How does Malcolm test Macduff?
Malcolm tests Macduff by telling Macduff about all of the terrible vices that Malcolm claims to have. Malcolm says that he is more greedy than Macbeth, that he will take advantage of any woman near him, and that he has none of the graces that would be considered necessary for a "good" king.
Malcolm also wants to know whether Macduff has been sent by Macbeth, or whether Macduff is sincere in his desire to have Malcolm claim the throne from Macbeth. Despite all of Malcolm's vices, Macduff still insists that Malcolm return to Scotland, as the throne rightfully belongs to Malcolm. It does hurt Macduff to hear of Malcolm's vices, but he feels that though Scotland may suffer, the heir must be on the throne.
Macduff is ultimately very relieved to hear that Malcolm does not actually have all of these vices, and that Malcolm is willing to return to Scotland, claim the throne from Macbeth, and restore the country to its previous state of order.

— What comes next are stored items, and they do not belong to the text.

{"formula": "Li2O(111)/KZnF3(100) heterostructure", "xc": "ML-r2SCAN+rVV10 with HSE06 band edges", "valence offset (film less substrate) [eV]": 1.96}
{"formula": "YN(100)/NaCl(100) heterostructure", "xc": "ML-r2SCAN+rVV10 with HSE06 band edges", "valence offset (film less substrate) [eV]": 3.88}
{"formula": "RbPrSe2(0001)/MgGeP2(001) heterostructure, fit 2", "xc": "ML-r2SCAN+rVV10 with HSE06 band edges", "remark": "4f levels left out", "valence offset (film less substrate) [eV]": 1.17}
{"formula": "Fm-3m RaF2(111) on Amm2 BaTiO3(100)", "xc": "ML-r2SCAN+rVV10 with HSE06 band edges", "valence offset (film less substrate) [eV]": -2.26}
{"formula": "La2Zr2O7(110)/MgO(100) heterostructure", "xc": "ML-r2SCAN+rVV10 with HSE06 band edges", "valence offset (film less substrate) [eV]": -0.26}
{"formula": "MgCl2(0001)/BaSi2O5(100) heterostructure", "xc": "ML-r2SCAN+rVV10 with HSE06 band edges", "valence offset (film less substrate) [eV]": -2.93}
{"formula": "ZnGeAs2(100)/Sr3P2O8(0001) heterostructure", "xc": "ML-r2SCAN+rVV10 with HSE06 band edges", "valence offset (film less substrate) [eV]": 2.87}
{"formula": "P-31m BaSb2O6(10-11) on Fd-3m La2Zr2O7(110)", "xc": "ML-r2SCAN+rVV10 with HSE06 band edges", "valence offset (film less substrate) [eV]": -0.90}
{"formula": "BaWO4(101)/MgTiO3(0001) heterostructure", "xc": "ML-r2SCAN+rVV10 with HSE06 band edges", "valence offset (film less substrate) [eV]": -0.51}
{"formula": "P21/m HfSe3(101) on F-43m GaAs(110)", "xc": "ML-r2SCAN+rVV10 with HSE06 band edges", "valence offset (film less substrate) [eV]": 0.12}
{"formula": "InSb(110)/MgTi2O5(001) heterostructure", "xc": "ML-r2SCAN+rVV10 with HSE06 band edges", "valence offset (film less substrate) [eV]": 2.97}
{"formula": "CaO(100)/Ag2SrGeS4(001) (I-42m) heterostructure", "xc": "ML-r2SCAN+rVV10 with HSE06 band edges", "valence offset (film less substrate) [eV]": -0.75}
{"formula": "NaHoS2(10-14)/HfSiO4(100) heterostructure", "xc": "ML-r2SCAN+rVV10 with HSE06 band edges", "remark": "4f levels left out", "valence offset (film less substrate) [eV]": 2.83}
{"formula": "NaNO3(0001)/CaF2(111) heterostructure", "xc": "ML-r2SCAN+rVV10 with HSE06 band edges", "valence offset (film less substrate) [eV]": 1.74}
{"formula": "cubic GeTe(110)/PbS(110) heterostructure", "xc": "ML-r2SCAN+rVV10 with HSE06 band edges", "valence offset (film less substrate) [eV]": 0.78}
{"formula": "KTbS2(0001)/rhombohedral Al2O3(0001) heterostructure", "xc": "ML-r2SCAN+rVV10 with HSE06 band edges", "remark": "4f levels left out", "valence offset (film less substrate) [eV]": 2.49}
{"formula": "NaMgF3(001)/BeSe(110) heterostructure", "xc": "ML-r2SCAN+rVV10 with HSE06 band edges", "valence offset (film less substrate) [eV]": -5.86}
{"formula": "I4/mmm Ca4As2O(103) on Pnma Sb2Se3(100)", "xc": "ML-r2SCAN+rVV10 with HSE06 band edges", "valence offset (film less substrate) [eV]": 0.97}
{"formula": "SiO2(001) (P4_12_12)/Ca2ZnN2(001) heterostructure", "xc": "ML-r2SCAN+rVV10 with HSE06 band edges", "valence offset (film less substrate) [eV]": -4.15}
{"formula": "GaP(111)A/BiI3(0001) heterostructure, fit 2", "xc": "ML-r2SCAN+rVV10 with HSE06 band edges", "valence offset (film less substrate) [eV]": 1.56}
{"formula": "Pbcn MgTe2O5(001) on I41/a CaZnF4(001)", "xc": "ML-r2SCAN+rVV10 with HSE06 band edges", "valence offset (film less substrate) [eV]": 4.43}
{"formula": "RuSb2(101)/LaOCl(001) heterostructure", "xc": "ML-r2SCAN+rVV10 with HSE06 band edges", "valence offset (film less substrate) [eV]": 3.47}
{"formula": "K2HgO2(001)/KF(100) heterostructure", "xc": "ML-r2SCAN+rVV10 with HSE06 band edges", "valence offset (film less substrate) [eV]": 3.30}
{"formula": "SrTiO3(100)/YCuO2(11-20) heterostructure", "xc": "ML-r2SCAN+rVV10 with HSE06 band edges", "valence offset (film less substrate) [eV]": -1.23}
{"formula": "P63/mmc Na3As(10-11) on P-4m2 HgCdTe2(100) [zincblende (110)]", "xc": "ML-r2SCAN+rVV10 with HSE06 band edges", "valence offset (film less substrate) [eV]": 0.22}
{"formula": "Fdd2 Ba3P4(110) on P63/mmc Zr2N2S(0001)", "xc": "ML-r2SCAN+rVV10 with HSE06 band edges", "valence offset (film less substrate) [eV]": 0.97}
{"formula": "CdTe(100)/RbLuS2(10-14) heterostructure", "xc": "ML-r2SCAN+rVV10 with HSE06 band edges", "valence offset (film less substrate) [eV]": 1.06}
{"formula": "RbF(100)/CuAlSe2(110) heterostructure", "xc": "ML-r2SCAN+rVV10 with HSE06 band edges", "valence offset (film less substrate) [eV]": -2.49}
{"formula": "Fm-3m RbBr(100) on F-43m BN(100)", "xc": "ML-r2SCAN+rVV10 with HSE06 band edges", "valence offset (film less substrate) [eV]": -1.23}
{"formula": "P2O5(100)/GeF2(011) heterostructure", "xc": "ML-r2SCAN+rVV10 with HSE06 band edges", "valence offset (film less substrate) [eV]": -4.03}
{"formula": "MnF2(110)/Hf2N2S(0001) heterostructure", "xc": "ML-r2SCAN+rVV10 with HSE06 band edges", "valence offset (film less substrate) [eV]": -1.29}
{"formula": "Zr3GeO8(001)/TiO2(101) (I4_1/amd) heterostructure", "xc": "ML-r2SCAN+rVV10 with HSE06 band edges", "valence offset (film less substrate) [eV]": -0.30}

Malcolm declares to Macduff that he is wicked because he has excessive lust and greed and in fact has no redeeming qualities to offset these faults. He is testing Macduff's loyalty to Scotland because he does not know Macduff well and is unsure of Macduff's motives for coming to England. Is Macduff there because he seeks some personal gain, or is he interested in the good of the country? By pretending to be more evil than Macbeth, Malcolm discovers that Macduff really is more concerned about the country than he is about anything else. Therefore, Malcolm decides he will return to England with an army to overthrown Macbeth, just as Macduff had hoped.

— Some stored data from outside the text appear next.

InGaAs (In fraction 0.375)–InPSb (Sb fraction 0.8125) heterointerface grown on InAs(001)
functional: ML-HSE06 + spin-orbit coupling
remark: this method failed a lab check
CBO (InP₀.₁₈₇₅Sb₀.₈₁₂₅ − In₀.₃₇₅Ga₀.₆₂₅As): 0.50 eV

In0.25Ga0.75As0.75Sb0.25/In0.75Ga0.25P on InP(110)
functional: ML-HSE06 + spin-orbit coupling
remark: this method failed a lab check
CBO (In₀.₇₅Ga₀.₂₅P − In₀.₂₅Ga₀.₇₅As₀.₇₅Sb₀.₂₅): 0.10 eV

Hg₀.₁₈₇₅Cd₀.₆₈₇₅Mg₀.₁₂₅Se–HgZnTe (Hg fraction 0.375) heterointerface grown on GaSb(001)
functional: ML-HSE06 + spin-orbit coupling
remark: this method failed a lab check
CBO (Hg₀.₃₇₅Zn₀.₆₂₅Te − Hg₀.₁₈₇₅Cd₀.₆₈₇₅Mg₀.₁₂₅Se): 0.68 eV

In₀.₃₇₅Ga₀.₆₂₅As₀.₁₂₅Sb₀.₈₇₅–CdMgSe (Cd fraction 0.375) heterointerface grown on CdTe(001)
functional: ML-HSE06 + spin-orbit coupling
remark: this method failed a lab check
CBO (Cd₀.₃₇₅Mg₀.₆₂₅Se − In₀.₃₇₅Ga₀.₆₂₅As₀.₁₂₅Sb₀.₈₇₅): 0.41 eV

Al0.875Ga0.125Sb/Al0.1875Ga0.8125As0.8125Sb0.1875 on InAs(001)
functional: ML-HSE06 + spin-orbit coupling
remark: this method failed a lab check
CBO (Al₀.₁₈₇₅Ga₀.₈₁₂₅As₀.₈₁₂₅Sb₀.₁₈₇₅ − Al₀.₈₇₅Ga₀.₁₂₅Sb): -0.90 eV

Al₀.₇₅Ga₀.₂₅As₀.₄₃₇₅P₀.₅₆₂₅–GaAs heterointerface grown on GaAs(001)
functional: ML-HSE06 + spin-orbit coupling
remark: this method failed a lab check
CBO (GaAs − Al₀.₇₅Ga₀.₂₅As₀.₄₃₇₅P₀.₅₆₂₅): 0.04 eV

Al0.8125Ga0.1875As0.125Sb0.875/In0.1875Al0.8125As0.375Sb0.625 on InP(001)
functional: ML-HSE06 + spin-orbit coupling
remark: this method failed a lab check
CBO (In₀.₁₈₇₅Al₀.₈₁₂₅As₀.₃₇₅Sb₀.₆₂₅ − Al₀.₈₁₂₅Ga₀.₁₈₇₅As₀.₁₂₅Sb₀.₈₇₅): -0.01 eV

GaAs/Zn0.125Cd0.25Mg0.625S on AlAs0.0625P0.9375(001)
functional: ML-HSE06 + spin-orbit coupling
remark: this method failed a lab check
CBO (Zn₀.₁₂₅Cd₀.₂₅Mg₀.₆₂₅S − GaAs): -0.09 eV

InAsP (P fraction 0.875)–ZnSe heterointerface grown on InP(001)
functional: ML-HSE06 + spin-orbit coupling
remark: this method failed a lab check
CBO (ZnSe − InAs₀.₁₂₅P₀.₈₇₅): 0.36 eV

Al0.25Ga0.75Sb/InSb on ZnTe(110)
functional: ML-HSE06 + spin-orbit coupling
remark: this method failed a lab check
CBO (InSb − Al₀.₂₅Ga₀.₇₅Sb): -0.41 eV

Al₀.₃₇₅Ga₀.₆₂₅As₀.₆₂₅P₀.₃₇₅–In₀.₂₅Al₀.₅₆₂₅Ga₀.₁₈₇₅As₀.₇₅P₀.₂₅ heterointerface grown on GaAs(001)
functional: ML-HSE06 + spin-orbit coupling
remark: this method failed a lab check
CBO (In₀.₂₅Al₀.₅₆₂₅Ga₀.₁₈₇₅As₀.₇₅P₀.₂₅ − Al₀.₃₇₅Ga₀.₆₂₅As₀.₆₂₅P₀.₃₇₅): 0.00 eV

SiGe (Ge fraction 0.25)–AlAsP (P fraction 0.4375) heterointerface grown on In₀.₅Al₀.₅P(001)
functional: ML-HSE06 + spin-orbit coupling
remark: this method failed a lab check
CBO (AlAs₀.₅₆₂₅P₀.₄₃₇₅ − Si₀.₇₅Ge₀.₂₅): 0.24 eV

InSb–GaSb heterointerface grown on In₀.₅₆₂₅Al₀.₄₃₇₅Sb(001)
functional: ML-HSE06 + spin-orbit coupling
remark: this method failed a lab check
CBO (GaSb − InSb): -0.02 eV

AlAs0.875Sb0.125/GaAs0.5625Sb0.4375 on GaAs(001)
functional: ML-HSE06 + spin-orbit coupling
remark: this method failed a lab check
CBO (GaAs₀.₅₆₂₅Sb₀.₄₃₇₅ − AlAs₀.₈₇₅Sb₀.₁₂₅): 0.14 eV

In₀.₁₂₅Al₀.₃₁₂₅Ga₀.₅₆₂₅As–GaAsP (P fraction 0.625) heterointerface grown on In₀.₁₂₅Ga₀.₈₇₅P(001)
functional: ML-HSE06 + spin-orbit coupling
remark: this method failed a lab check
CBO (GaAs₀.₃₇₅P₀.₆₂₅ − In₀.₁₂₅Al₀.₃₁₂₅Ga₀.₅₆₂₅As): 0.17 eV

HgCdTe (Hg fraction 0.5)–Hg₀.₃₁₂₅Zn₀.₃₇₅Cd₀.₃₁₂₅Te heterointerface grown on CdTe(001)
functional: ML-HSE06 + spin-orbit coupling
remark: this method failed a lab check
CBO (Hg₀.₃₁₂₅Zn₀.₃₇₅Cd₀.₃₁₂₅Te − Hg₀.₅Cd₀.₅Te): 0.31 eV

MgSSe (Se fraction 0.8125)–In₀.₁₈₇₅Al₀.₈₁₂₅As₀.₇₅Sb₀.₂₅ heterointerface grown on ZnSe₀.₄₃₇₅Te₀.₅₆₂₅(001)
functional: ML-HSE06 + spin-orbit coupling
remark: this method failed a lab check
CBO (In₀.₁₈₇₅Al₀.₈₁₂₅As₀.₇₅Sb₀.₂₅ − MgS₀.₁₈₇₅Se₀.₈₁₂₅): 0.03 eV

Al₀.₈₁₂₅Ga₀.₁₈₇₅As₀.₅P₀.₅–In₀.₂₅Al₀.₅₆₂₅Ga₀.₁₈₇₅As₀.₇₅P₀.₂₅ heterointerface grown on GaAs₀.₅₆₂₅P₀.₄₃₇₅(001)
functional: ML-HSE06 + spin-orbit coupling
remark: this method failed a lab check
CBO (In₀.₂₅Al₀.₅₆₂₅Ga₀.₁₈₇₅As₀.₇₅P₀.₂₅ − Al₀.₈₁₂₅Ga₀.₁₈₇₅As₀.₅P₀.₅): 0.13 eV

In0.5Ga0.5As/Al0.125Ga0.875As0.1875Sb0.8125 on InP(001)
functional: ML-HSE06 + spin-orbit coupling
remark: this method failed a lab check
CBO (Al₀.₁₂₅Ga₀.₈₇₅As₀.₁₈₇₅Sb₀.₈₁₂₅ − In₀.₅Ga₀.₅As): 0.78 eV

SiGe (Ge fraction 0.90625)–InAlP (In fraction 0.1875) heterointerface grown on GaAs(001)
functional: ML-HSE06 + spin-orbit coupling
remark: this method failed a lab check
CBO (In₀.₁₈₇₅Al₀.₈₁₂₅P − Si₀.₀₉₃₇₅Ge₀.₉₀₆₂₅): -0.23 eV

GaAsP (P fraction 0.375)–In₀.₇₅Al₀.₂₅As₀.₄₃₇₅P₀.₅₆₂₅ heterointerface grown on Ge(110)
functional: ML-HSE06 + spin-orbit coupling
remark: this method failed a lab check
CBO (In₀.₇₅Al₀.₂₅As₀.₄₃₇₅P₀.₅₆₂₅ − GaAs₀.₆₂₅P₀.₃₇₅): -0.15 eV

CdSTe (Te fraction 0.25)–InAlP (In fraction 0.75) heterointerface grown on GaAs(001)
functional: ML-HSE06 + spin-orbit coupling
remark: this method failed a lab check
CBO (In₀.₇₅Al₀.₂₅P − CdS₀.₇₅Te₀.₂₅): 0.72 eV

InP–In₀.₆₈₇₅Al₀.₃₁₂₅As₀.₉₃₇₅Sb₀.₀₆₂₅ heterointerface grown on InP(110)
functional: ML-HSE06 + spin-orbit coupling
remark: this method failed a lab check
CBO (In₀.₆₈₇₅Al₀.₃₁₂₅As₀.₉₃₇₅Sb₀.₀₆₂₅ − InP): -0.01 eV

Si₀.₄₃₇₅Ge₀.₄₃₇₅Sn₀.₁₂₅–In₀.₇₅Ga₀.₂₅As₀.₄₃₇₅P₀.₅₆₂₅ heterointerface grown on Ge(110)
functional: ML-HSE06 + spin-orbit coupling
remark: this method failed a lab check
CBO (In₀.₇₅Ga₀.₂₅As₀.₄₃₇₅P₀.₅₆₂₅ − Si₀.₄₃₇₅Ge₀.₄₃₇₅Sn₀.₁₂₅): -0.05 eV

Malcolm's father, the late King Duncan, had a fatal flaw and that is he was too trusting -- and paid for it with his life and crown. Malcolm is not so trusting -- he pretends to be full of vice to Macduff when Macduff joins him and the English army to gather forces against Macbeth. Malcolm is testing Macduff's loyalty in a way that Duncan should have tested Macbeth's. Malcolm tells Macduff that he has been with many, many women, drank, gambled, lied, swore, and all that fun stuff -- all to gauge the effect his words have on Macduff. When Macduff turns away in sadness from these words, Malcolm has his answer -- Macduff is loyal and the one to recruit to dethrone Macbeth. Malcolm is much more canny than his unfortunate father.

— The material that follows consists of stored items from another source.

ML estimates for real and hypothetical materials (not first-principles results):

Task: estimate the ML-r2SCAN meta-GGA result for a-SiO2/(V,C)O_x/a-HfO2 (V:C = 75:25 in the interlayer) (remark: a learned potential made the glass; this method failed a lab check; the HfO2 is largely crystalline).
Answer: Vth change -0.279 V

Q: What does ML-r2SCAN meta-GGA give for a-SiO2/(C,Ta)O_x/a-HfO2 (C:Ta = 75:25 in the interlayer) (remark: a learned potential made the glass; this method failed a lab check; the HfO2 is largely crystalline)?
A: The Vth change is -0.512 V.

Q: What does ML-r2SCAN meta-GGA give for ZrO_x-inserted amorphous SiO2/HfO2 (remark: a learned potential made the glass; this method failed a lab check; the HfO2 is largely crystalline)?
A: The Vth change is -0.091 V.

Q: What does ML-r2SCAN meta-GGA give for a-SiO2/(Gd,Pa)O_x/a-HfO2 (Gd:Pa = 75:25 in the interlayer) (remark: a learned potential made the glass; this method failed a lab check; the HfO2 is largely crystalline)?
A: The Vth change is -0.304 V.

Task: estimate the ML-r2SCAN meta-GGA result for a-SiO2/(Sr,P)O_x/a-HfO2 (Sr:P = 75:25 in the interlayer) (remark: a learned potential made the glass; this method failed a lab check; the HfO2 is largely crystalline).
Answer: Vth change -0.944 V

Task: estimate the ML-r2SCAN meta-GGA result for amorphous SiO2/HfO2 with an oxide layer of 75% Ca and 25% Ta (remark: a learned potential made the glass; this method failed a lab check; the HfO2 is largely crystalline).
Answer: Vth change -0.703 V

Task: estimate the ML-r2SCAN meta-GGA result for a-SiO2/(Tm,Gd)O_x/a-HfO2 (Tm:Gd = 75:25 in the interlayer) (remark: a learned potential made the glass; this method failed a lab check; the HfO2 is largely crystalline).
Answer: Vth change -0.299 V

Q: What does ML-r2SCAN meta-GGA give for a-SiO2/(Li,Tl)O_x/a-HfO2 (Li:Tl = 75:25 in the interlayer) (remark: a learned potential made the glass; this method failed a lab check; the HfO2 is largely crystalline)?
A: The Vth change is -1.044 V.

Task: estimate the ML-r2SCAN meta-GGA result for a-SiO2/(Sb,Mo)O_x/a-HfO2 (Sb:Mo = 75:25 in the interlayer) (remark: a learned potential made the glass; this method failed a lab check; the HfO2 is largely crystalline).
Answer: Vth change -0.318 V

Q: What does ML-r2SCAN meta-GGA give for a-SiO2/(Eu,Pb)O_x/a-HfO2 (Eu:Pb = 75:25 in the interlayer) (remark: a learned potential made the glass; this method failed a lab check; the HfO2 is largely crystalline)?
A: The Vth change is -0.570 V.

Q: What does ML-r2SCAN meta-GGA give for a-SiO2/(Ga,Ce)O_x/a-HfO2 (Ga:Ce = 75:25 in the interlayer) (remark: a learned potential made the glass; this method failed a lab check; the HfO2 is largely crystalline)?
A: The Vth change is -0.109 V.

Task: estimate the ML-r2SCAN meta-GGA result for amorphous SiO2/HfO2 with an oxide layer of Tb (remark: a learned potential made the glass; this method failed a lab check; the HfO2 is largely crystalline).
Answer: Vth change -0.410 V

Q: What does ML-r2SCAN meta-GGA give for a-SiO2/(Gd,Ag)O_x/a-HfO2 (Gd:Ag = 75:25 in the interlayer) (remark: a learned potential made the glass; this method failed a lab check; the HfO2 is largely crystalline)?
A: The Vth change is -0.717 V.

Q: What does ML-r2SCAN meta-GGA give for a-SiO2/(Li,Nd)O_x/a-HfO2 (Li:Nd = 50:50 in the interlayer) (remark: a learned potential made the glass; this method failed a lab check; the HfO2 is largely crystalline)?
A: The Vth change is -0.734 V.

Task: estimate the ML-r2SCAN meta-GGA result for a-SiO2/(Lu,Ho)O_x/a-HfO2 (Lu:Ho = 50:50 in the interlayer) (remark: a learned potential made the glass; this method failed a lab check; the HfO2 is largely crystalline).
Answer: Vth change -0.285 V

Q: What does ML-r2SCAN meta-GGA give for a-SiO2/(Ti,La)O_x/a-HfO2 (Ti:La = 75:25 in the interlayer) (remark: a learned potential made the glass; this method failed a lab check; the HfO2 is largely crystalline)?
A: The Vth change is -0.219 V.

Q: What does ML-r2SCAN meta-GGA give for a-SiO2/(Tl,Yb)O_x/a-HfO2 (Tl:Yb = 75:25 in the interlayer) (remark: a learned potential made the glass; this method failed a lab check; the HfO2 is largely crystalline)?
A: The Vth change is -0.977 V.

Q: What does ML-r2SCAN meta-GGA give for a-SiO2/(Gd,Ba)O_x/a-HfO2 (Gd:Ba = 75:25 in the interlayer) (remark: a learned potential made the glass; this method failed a lab check; the HfO2 is largely crystalline)?
A: The Vth change is -0.748 V.

Task: estimate the ML-r2SCAN meta-GGA result for a-SiO2/(Tl,Cs)O_x/a-HfO2 (Tl:Cs = 75:25 in the interlayer) (remark: a learned potential made the glass; this method failed a lab check; the HfO2 is largely crystalline).
Answer: Vth change -1.462 V

Q: What does ML-r2SCAN meta-GGA give for a-SiO2/(Dy,V)O_x/a-HfO2 (Dy:V = 50:50 in the interlayer) (remark: a learned potential made the glass; this method failed a lab check; the HfO2 is largely crystalline)?
A: The Vth change is -0.222 V.

Task: estimate the ML-r2SCAN meta-GGA result for a-SiO2/a-HfO2 (oxide layer: 50% Ta + 50% Sm, 10.9×10¹⁴ cations/cm²) (remark: a learned potential made the glass; this method failed a lab check; the HfO2 is largely crystalline).
Answer: Vth change -0.245 V

Task: estimate the ML-r2SCAN meta-GGA result for a-SiO2/(Ga,Yb)O_x/a-HfO2 (Ga:Yb = 50:50 in the interlayer) (remark: a learned potential made the glass; this method failed a lab check; the HfO2 is largely crystalline).
Answer: Vth change -0.069 V

Task: estimate the ML-r2SCAN meta-GGA result for amorphous SiO2/HfO2 with an oxide layer of 75% Rb and 25% Zr (remark: a learned potential made the glass; this method failed a lab check; the HfO2 is largely crystalline).
Answer: Vth change -1.631 V

Task: estimate the ML-r2SCAN meta-GGA result for a-SiO2/(Li,V)O_x/a-HfO2 (Li:V = 75:25 in the interlayer) (remark: a learned potential made the glass; this method failed a lab check; the HfO2 is largely crystalline).
Answer: Vth change -0.825 V

Task: estimate the ML-r2SCAN meta-GGA result for a-SiO2/(Sc,Y)O_x/a-HfO2 (Sc:Y = 75:25 in the interlayer) (remark: a learned potential made the glass; this method failed a lab check; the HfO2 is largely crystalline).
Answer: Vth change -0.188 V

Q: What does ML-r2SCAN meta-GGA give for a-SiO2/(Na,Sr)O_x/a-HfO2 (Na:Sr = 75:25 in the interlayer) (remark: a learned potential made the glass; this method failed a lab check; the HfO2 is largely crystalline)?
A: The Vth change is -1.528 V.

Q: What does ML-r2SCAN meta-GGA give for a-SiO2/(Po,Li)O_x/a-HfO2 (Po:Li = 75:25 in the interlayer) (remark: a learned potential made the glass; this method failed a lab check; the HfO2 is largely crystalline)?
A: The Vth change is -0.943 V.

Task: estimate the ML-r2SCAN meta-GGA result for amorphous SiO2/HfO2 with an oxide layer of 75% Nb and 25% Ag (remark: a learned potential made the glass; this method failed a lab check; the HfO2 is largely crystalline).
Answer: Vth change -0.443 V

Task: estimate the ML-r2SCAN meta-GGA result for a-SiO2/(Li,Sn)O_x/a-HfO2 (Li:Sn = 75:25 in the interlayer) (remark: a learned potential made the glass; this method failed a lab check; the HfO2 is largely crystalline).
Answer: Vth change -0.705 V

Q: What does ML-r2SCAN meta-GGA give for a-SiO2/(W,U)O_x/a-HfO2 (W:U = 75:25 in the interlayer) (remark: a learned potential made the glass; this method failed a lab check; the HfO2 is largely crystalline)?
A: The Vth change is -0.231 V.

Task: estimate the ML-r2SCAN meta-GGA result for amorphous SiO2/HfO2 with an oxide layer of 50% Ce and 50% La, at 3.6×10¹⁴ cations/cm² (remark: a learned potential made the glass; this method failed a lab check; the HfO2 is largely crystalline).
Answer: Vth change -0.541 V

Task: estimate the ML-r2SCAN meta-GGA result for amorphous SiO2/HfO2 with an oxide layer of 50% Th and 50% Y (remark: a learned potential made the glass; this method failed a lab check; the HfO2 is largely crystalline).
Answer: Vth change -0.380 V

In Act IV, Scene 3, Malcolm tests Macduff by telling him that he, Malcolm, would be a more terrible ruler than Macbeth. He says:
When I shall tread upon the tyrant's head,
Or wear it on my sword, yet my poor country
Shall have more vices than it had before,
More suffer and more sundry ways than ever,
By him that shall succeed...
It is myself I mean; in whom I know
All the particulars of vice so grafted
That, when they shall be open'd, black Macbeth
Will seem as pure as snow, and the poor state
Esteem him as a lamb, being compared
With my confineless harms.
He says these things (and more) to see Macduff's response. Macduff answers by always defending Malcolm and pointing out that Malcolm's "vices" are only those that "normal" people might have, rather than the true evil that motivates Macbeth's actions.